I refer my readers to my post “The Complicated Me?”

The book that triggered off that post, is “The Denial Of Death” by Ernest Becker. The book arrived today and I regret that it did not arrive yesterday.

The book is about Heroism. I have just read through the preface and the introduction and have offered the book for first read to my friend who will collect it tomorrow morning. In the meanwhile, this is what Wikipedia has to say about it.

“The Denial of Death is a work of psychology and philosophy written by Ernest Becker and published in 1973.[1] It was awarded the Pulitzer prize for general non-fiction in 1974, two months after the author’s death.[2] The book builds largely on the works of Søren Kierkegaard, Sigmund Freud, and one of Freud’s colleagues, Otto Rank.

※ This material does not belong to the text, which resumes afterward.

DFT results

Within DFT-r2SCAN, the 180° domain wall on (010) in polar orthorhombic (Pca21) HfO2 (with the tetragonal pattern reversed and the polar layers in register, which is locally Pbca, strained across the polar axis by 0% along a and +3% along b) (remark: not checked against measurements) is found to have a DW energy of 0.0 mJ/m², a barrier for the whole domain wall to move one step, with oxygen crossing the cation plane of 269.5 mJ/m² and a polarization change across the domain wall, with oxygen crossing the cation plane of 140.1 μC/cm².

The basic premise of The Denial of Death is that human civilization is ultimately an elaborate, symbolic defense mechanism against the knowledge of our mortality, which in turn acts as the emotional and intellectual response to our basic survival mechanism. Becker argues that a basic duality in human life exists between the physical world of objects and a symbolic world of human meaning. Thus, since man has a dualistic nature consisting of a physical self and a symbolic self, man is able to transcend the dilemma of mortality through heroism, a concept involving his symbolic half. By embarking on what Becker refers to as an “immortality project” (or causa sui), in which he creates or becomes part of something which he feels will last forever, man feels he has “become” heroic and, henceforth, part of something eternal; something that will never die, compared to his physical body that will die one day. This, in turn, gives man the feeling that his life has meaning; a purpose; significance in the grand scheme of things.”

There is much more on the subject and you can learn a great deal more about Heroism in the write up. If you think that it would be of further use, perhaps you can read the whole book. I intend to after my friend returns it to me.